We buried Chad a few days later. My divorce was supposed to be finalized on November 10th, 2005. I went to court that morning with his death certificate hoping to get my maiden last name back. The judge on our case stated he would not grant my divorce since Chad died and if i wanted my maiden name back I would have to file for an adult name change. HE WON! Chad had won, he told me he would never divorce me and he damn sure kept his word. I gave up at that point. I am 33-years-old now and I still have his last name. I figured at that point if he could win while not being alive, I should throw in the towel. I’ll be an Austin forever.
In the midst of my own ‘pity party’ and ’emotional breakdowns’ one person never wavered. He was always there and stood by my side through it all. Chad’s best friend, Nathan. Nathan was single, he had no kids and was living his best life when Chad died. Nathan dropped everything for Kayla and I. Over the next few months Nathan would pick Kayla up for ballet class, take her out to the mall to go shopping and came to her Christmas recital at pre school. He spent Halloween, thanksgiving and Christmas with us. Nathan became her ‘dad’ she called him uncle Nate from the time she could talk. A couple years went by after Chad’s death and life started to settle down. Kayla was doing great in school, I was almost done with college and things were mellowing out for us. Nathan was still around although not as much anymore. We were good. Until one night I get a 2 AM phone call from Nathan. He is sick and tired of hiding all these feelings and I need to realize that him and I belong together. I was taken aback at first, this was someone I confided in, who I loved very much but on a friend level, nothing more. I wasn’t sure I could be in another relationship; losing Chad was hard enough. If Nathan and I crossed that line I could also lose my best friend.
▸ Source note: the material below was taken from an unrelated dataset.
["Ga", 0.5, 0.5, 0.4845], ["Ga", 0.6667, 0.8333, 0.4845], ["Ga", 0.5, 0.0, 0.4845], ["Ga", 0.6667, 0.3333, 0.4845], ["Ga", 0.8333, 0.6667, 0.4845], ["Ga", 0.8333, 0.1667, 0.4845], ["N", 0.1667, 0.6667, 0.4709], ["N", 0.3333, 1.0, 0.4709], ["N", 0.1667, 0.1667, 0.4709], ["N", 0.3333, 0.5, 0.4709], ["N", 0.5, 0.8333, 0.4709], ["N", 0.5, 0.3333, 0.4709], ["N", 0.6667, 0.6667, 0.4709], ["N", 0.8333, 1.0, 0.4709], ["N", 0.6667, 0.1667, 0.4709], ["N", 0.8333, 0.5, 0.4709], ["N", 0.0, 0.8333, 0.4709], ["N", 1.0, 0.3333, 0.4709], ["Ga", 0.1667, 0.6667, 0.4295], ["Ga", 0.3333, 1.0, 0.4295], ["Ga", 0.1667, 0.1667, 0.4295], ["Ga", 0.3333, 0.5, 0.4295], ["Ga", 0.5, 0.8333, 0.4295], ["Ga", 0.5, 0.3333, 0.4295], ["Ga", 0.6667, 0.6667, 0.4295], ["Ga", 0.8333, 1.0, 0.4295], ["Ga", 0.6667, 0.1667, 0.4295], ["Ga", 0.8333, 0.5, 0.4295], ["Ga", 0.0, 0.8333, 0.4295], ["Ga", 1.0, 0.3333, 0.4295], ["N", 0.0, 0.5, 0.4159], ["N", 0.1667, 0.8333, 0.4159], ["N", 0.0, 0.0, 0.4159], ["N", 0.1667, 0.3333, 0.4159], ["N", 0.3333, 0.6667, 0.4159], ["N", 0.3333, 0.1667, 0.4159], ["N", 0.5, 0.5, 0.4159], ["N", 0.6667, 0.8333, 0.4159], ["N", 0.5, 0.0, 0.4159], ["N", 0.6667, 0.3333, 0.4159], ["N", 0.8333, 0.6667, 0.4159], ["N", 0.8333, 0.1667, 0.4159], ["Ga", 0.0, 0.5, 0.3744], ["Ga", 0.1667, 0.8333, 0.3744], ["Ga", 0.0, 0.0, 0.3744], ["Ga", 0.1667, 0.3333, 0.3744], ["Ga", 0.3333, 0.6667, 0.3744], ["Ga", 0.3333, 0.1667, 0.3744], ["Ga", 0.5, 0.5, 0.3744], ["Ga", 0.6667, 0.8333, 0.3744], ["Ga", 0.5, 0.0, 0.3744], ["Ga", 0.6667, 0.3333, 0.3744], ["Ga", 0.8333, 0.6667, 0.3744], ["Ga", 0.8333, 0.1667, 0.3744], ["N", 0.1667, 0.6667, 0.3609], ["N", 0.3333, 1.0, 0.3609], ["N", 0.1667, 0.1667, 0.3609], ["N", 0.3333, 0.5, 0.3609], ["N", 0.5, 0.8333, 0.3609], ["N", 0.5, 0.3333, 0.3609], ["N", 0.6667, 0.6667, 0.3609], ["N", 0.8333, 1.0, 0.3609], ["N", 0.6667, 0.1667, 0.3609], ["N", 0.8333, 0.5, 0.3609], ["N", 0.0, 0.8333, 0.3609], ["N", 1.0, 0.3333, 0.3609], ["H", 0.3333, 1.0, 0.3392], ["H", 0.1667, 0.1667, 0.3392], ["H", 0.3333, 0.5, 0.3392], ["H", 0.5, 0.8333, 0.3392], ["H", 0.6667, 0.6667, 0.3392], ["H", 0.6667, 0.1667, 0.3392], ["H", 0.8333, 0.5, 0.3392], ["H", 0.0, 0.8333, 0.3392], ["H", 1.0, 0.3333, 0.3392], ["Ga", 0.9942, 0.5005, 0.9992], ["Ga", 0.1637, 0.8348, 0.9997], ["Ga", 0.0027, 0.9991, 0.0002], ["Ga", 0.1595, 0.3306, 0.0014], ["Ga", 0.333, 0.6721, 0.9994], ["Ga", 0.3298, 0.1712, 0.0009], ["Ga", 0.5011, 0.5064, 0.0011], ["Ga", 0.6676, 0.8357, 0.9998], ["Ga", 0.4981, 0.0025, 0.9993], ["Ga", 0.6593, 0.3339, 0.9992], ["Ga", 0.8278, 0.6663, 0.9999], ["Ga", 0.836, 0.1694, 0.0063], ["N", 0.1642, 0.6671, 0.0124], ["N", 0.3324, 0.0035, 0.0135], ["N", 0.1639, 0.165, 0.0149], ["N", 0.3296, 0.5025, 0.0125], ["N", 0.5004, 0.8379, 0.0131], ["N", 0.4958, 0.3361, 0.0141], ["N", 0.6658, 0.6702, 0.0151], ["N", 0.8375, 0.0036, 0.0141], ["N", 0.666, 0.1693, 0.0123], ["N", 0.826, 0.4985, 0.013], ["N", 0.9967, 0.8286, 0.0142], ["N", 0.9973, 0.3385, 0.015], ["Ga", 0.1665, 0.6669, 0.0545], ["Ga", 0.3328, 0.0003, 0.0548], ["Ga", 0.1664, 0.1658, 0.0556], ["Ga", 0.3333, 0.5008, 0.0547], ["Ga", 0.5003, 0.8338, 0.0547], ["Ga", 0.4993, 0.3337, 0.0552], ["Ga", 0.6672, 0.6671, 0.0555], ["Ga", 0.8342, 0.9989, 0.0557], ["Ga", 0.6651, 0.1671, 0.0553], ["Ga", 0.8324, 0.5002, 0.0546], ["Ga", 0.9995, 0.8321, 0.0551], ["Ga", 0.0011, 0.3355, 0.0562], ["N", 0.0, 0.5, 0.0686], ["N", 0.1667, 0.8333, 0.0686], ["N", 0.0, 0.0, 0.0686], ["N", 0.1667, 0.3333, 0.0686], ["N", 0.3333, 0.6667, 0.0686], ["N", 0.3333, 0.1667, 0.0686], ["N", 0.5, 0.5, 0.0686], ["N", 0.6667, 0.8333, 0.0686], ["N", 0.5, 0.0, 0.0686], ["N", 0.6667, 0.3333, 0.0686], ["N", 0.8333, 0.6667, 0.0686], ["N", 0.8333, 0.1667, 0.0686], ["Ga", 0.0, 0.5, 0.1101], ["Ga", 0.1667, 0.8333, 0.1101], ["Ga", 0.0, 0.0, 0.1101], ["Ga", 0.1667, 0.3333, 0.1101], ["Ga", 0.3333, 0.6667, 0.1101], ["Ga", 0.3333, 0.1667, 0.1101], ["Ga", 0.5, 0.5, 0.1101], ["Ga", 0.6667, 0.8333, 0.1101], ["Ga", 0.5, 0.0, 0.1101], ["Ga", 0.6667, 0.3333, 0.1101], ["Ga", 0.8333, 0.6667, 0.1101], ["Ga", 0.8333, 0.1667, 0.1101], ["N", 0.1667, 0.6667, 0.1236], ["N", 0.3333, 1.0, 0.1236], ["N", 0.1667, 0.1667, 0.1236], ["N", 0.3333, 0.5, 0.1236], ["N", 0.5, 0.8333, 0.1236], ["N", 0.5, 0.3333, 0.1236], ["N", 0.6667, 0.6667, 0.1236], ["N", 0.8333, 1.0, 0.1236], ["N", 0.6667, 0.1667, 0.1236], ["N", 0.8333, 0.5, 0.1236], ["N", 0.0, 0.8333, 0.1236], ["N", 1.0, 0.3333, 0.1236], ["Ga", 0.1667, 0.6667, 0.1651], ["Ga", 0.3333, 1.0, 0.1651], ["Ga", 0.1667, 0.1667, 0.1651],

We had a good thing going, why ruin that? We crossed that line St. Patrick’s day of 2007, one too many beers and a fun night. 11 years later we now have (Kayla included) 3 daughters and a son. I have learned in the almost 13 years since Chad died that you never truly get over someone’s death, the pain is always there. You just learn to cope with it. For me I talk about him, I often wonder what our relationship would of been like. Would he be close to Kayla? Would he and I been able to co-parent? Would he and I still get along? Would he wear way to much cologne still? Would he still be so attractive with his jet black hair and dark brown eyes? If I sat around wondering about the what ifs though I’d miss out on everything right in front of me. Kayla is now 17, a senior in high school, the same high school her dad and I attended. A lot of her teachers were our teachers. They remember her dad and I and tell her stories about us. She plans on attending college at Savannah College of Art and Design in Savannah Georgia in August. She has grown up hearing all about her dad and has told me more then once she has never felt like she’s missing a piece of her, that I’ve done a great job with keeping her dad’s memory alive.
I just always assumed when our divorce was final we would walk out of court that November day and go have dinner at our spot. A big piece of me died that day, a piece of me will forever wonder ‘what if’ so I’ve decided that I’m not truly ready to be married again. At least not right now. Maybe one day, I’ll never say never. Instead I’ve decided to live each day to the fullest. Nathan’s completely fine with that choice. I’ll always wonder, I’ll always cry, this year especially with Kayla graduating high school I’m over emotional right now. I just hope he’s proud of me. I hope he has seen my efforts in raising her to be the beautiful young lady she has become. I hope one day to see him again and just have a hug like before.”